Skype has made video conferencing incredibly affordable in the past few years, and this easily accessible technology is having some interesting effects when it comes to crossing cultural boundaries and extending language learning beyond the classroom. In a recent example of this, students at Lodi High School used Skype to make contact with Thai teacher Karnteera Ingkhaninan. The Skype chat was a follow up to a 3 week trip to Thailand made by the American schoolkids. The Web is allowing students to stay in touch with their cross-cultural contacts in ways that weren’t possible only a few years ago. This increased interactivity adds excitement to the language learning process for students and allows them to enjoy a more authentic language learning experience direct from a native speaker.
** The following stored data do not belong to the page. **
Computed values

- Sc5Rh2Al4 (Pbam, orthorhombic): r²SCAN D(EF) 0.48 per eV per atom
- Ag(O2)F (Cmcm, orthorhombic): HSE calculated VBM–CBM gap 2.31 eV
- BaI2F8 (I-4, tetragonal): r²SCAN volume per atom 19.3 A^3/atom
- K2Cu2(SO4)3 (P212121, orthorhombic): r2SCAN shifted to the HSE06 gap long-wavelength limit of the optical refractive index n∞ 1.60, ε_inf 2.56, refractive index at 589 nm 1.62, optical birefringence (λ → ∞) 0.052, Δn at 589 nm 0.060, νd 37
- RhIrP6 (C2/m, monoclinic): r²SCAN reflectivity (450 nm) 45 %, reflectivity (550 nm) 41 %, reflectivity (633 nm) 39 %, reflectivity (650 nm) 38 %
- MgZn2(AsO4)2 (P21/c, monoclinic): r2SCAN+SOC VB spin splitting 0.00 meV, linear spin-splitting coefficient for holes 0.00 eV Å, energy separation of the spin-split conduction bands 0.00 meV, CB spin-splitting coefficient α 0.00 eV Å
- BaPtZn2 (Cmcm, orthorhombic): r²SCAN G-modulus 22.2 GPa, elastic modulus (E) 58.6 GPa, Poisson coefficient 0.32, theoretical density 8.22 g/cm^3, bulk modulus B 53.1 GPa, universal anisotropy index (5G_V/GR + KV/KR − 6) 0.76
- Ba2VO4 (Pnma, orthorhombic): r2SCAN+U volume per atom 17.2 A^3/atom
- SrCa2Ag9 (R-3m): r²SCAN avg. Bader vol. (Sr) 20.2 Å^3, avg. Bader vol. (Ca) 15.3 Å^3, avg. Bader vol. (Ag) 23.3 Å^3
- BaMn(SO4)2 (P321): r2SCAN+U bulk modulus 32 GPa
- Ba8Pd4Pt (R-3m, rhombohedral): r²SCAN volume per atom 41.5 A^3/atom
- C20H17F5N2O2 (P1, triclinic): r2SCAN+rVV10 number of 2p electrons per nitrogen atom in filled states 3.7, occupied N 2p band centre relative to the VBM -2.84 eV, number of 2p electrons per fluorine atom in filled states 5.2, occupied F 2p band centre relative to the VBM -6.39 eV
- Na2H2P2O7·6H2O (C2/c): r2SCAN+rVV10 G-modulus 14.7 GPa, elastic modulus (E) 38.2 GPa, Poisson coefficient 0.29, theoretical density 1.98 g/cm^3, bulk modulus B 30.7 GPa, universal anisotropy index (5G_V/GR + KV/KR − 6) 0.40 [measured: density 1.85 g/cm³]
- Ba3Ga2Si3 (Cmcm, orthorhombic): r²SCAN wavelength of the reflectance dip 520 nm, reflectance at the dip minimum 39 %
- Tl3Nd2AcTe6 (C2/m, monoclinic): r2SCAN+rVV10 number of 6s electrons per thallium atom in filled states 1.9, occupied Tl 6s band centre relative to the VBM -5.07 eV, number of 6p electrons per thallium atom in filled states 1.0, number of 5d electrons per neodymium atom in filled states 1.9, number of 6d electrons per actinium atom in filled states 1.9, number of 5f electrons per actinium atom in filled states 0.4
- Li5PS4F2 (Amm2, orthorhombic): r²SCAN distance to the convex hull 53 meV per atom, E_coh per atom 3.79 eV/atom, theoretical density 2.15 g/cm^3
- ScZnInGa (Pmmm): r²SCAN ε2^inter(0.5 eV) 19, ε2^inter(0.75 eV) 20, ε2^inter(1 eV) 21, ε2^inter(1.25 eV) 28, ε2^inter(1.5 eV) 43, ε2^inter(2 eV) 36
- HfCoNiGa (F-43m): r²SCAN G-modulus 84.0 GPa, elastic modulus (E) 217 GPa, Poisson coefficient 0.29, theoretical density 11 g/cm^3, bulk modulus B 171 GPa, universal anisotropy index (5G_V/GR + KV/KR − 6) 0.49
- Ni15ZnGe4 (P4/mmm, tetragonal): r²SCAN D(EF) 0.54 per eV per atom
- LiSn2F5 (Cc): r²SCAN Li-site Vzz -0.089 ×10²¹ V/m², asymmetry parameter of the electric field gradient at Li 0.21, magnitude of the Li quadrupole coupling constant 0.087 MHz, highest NQR transition frequency for Li 0.044 MHz
- LaPd6Al12 (R-3m, rhombohedral): r²SCAN NN Pd–Al separation 2.48 angstrom, NN La–Al separation 3.26 angstrom
- B2 YZn (Pm-3m, cubic): r²SCAN bare plasma frequency ωpl 4.51 eV, Fermi-surface rms average of vF 4.32 ×10⁵ m/s, λ × ρ0 11.3 ×10⁻¹⁶ Ω m²
- TiIr (Cmcm, orthorhombic): r²SCAN E_f -0.95 eV/atom
- CaMgAu (P-62m, hexagonal): r²SCAN ε2^inter(0.5 eV) 112, ε2^inter(0.75 eV) 43, ε2^inter(1 eV) 24, ε2^inter(1.25 eV) 18, ε2^inter(1.5 eV) 20, ε2^inter(2 eV) 12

In Thailand itself, debate is raging over the quality of the local education system. Criticism has been leveled at the system for years, in particular with regards to what is seen as a lagging behind in quality English programs. But some defenders of the Thai system point out that it remains superior to the American education system in several key ways. An opinion piece written by John Arnone responded scathingly to contentions that Thai students were missing out by not getting a good enough education in creativity and individuality. Arnone argues that it’s questionable whether these character traits can even be taught or if they simply develop on their own, and in any case students are in school to learn fundamentals such as mathematics and languages – not how to be creative. Arnone does concede that English teaching in Thailand leaves a lot to be desired, but argues that the lack results from English teachers with poor Thai language skills who cannot communicate clearly with Thai students in both languages.
However, other media commentators have pointed to the Internet as part of a fracturing of Thai culture and a sense of interconnectedness amongst Thais. Kobsak Chitikul is a Thai politician who recently wrote an opinion piece in which he pointed to technology in youth culture as part of the reason Thailand is losing a strong sense of identity.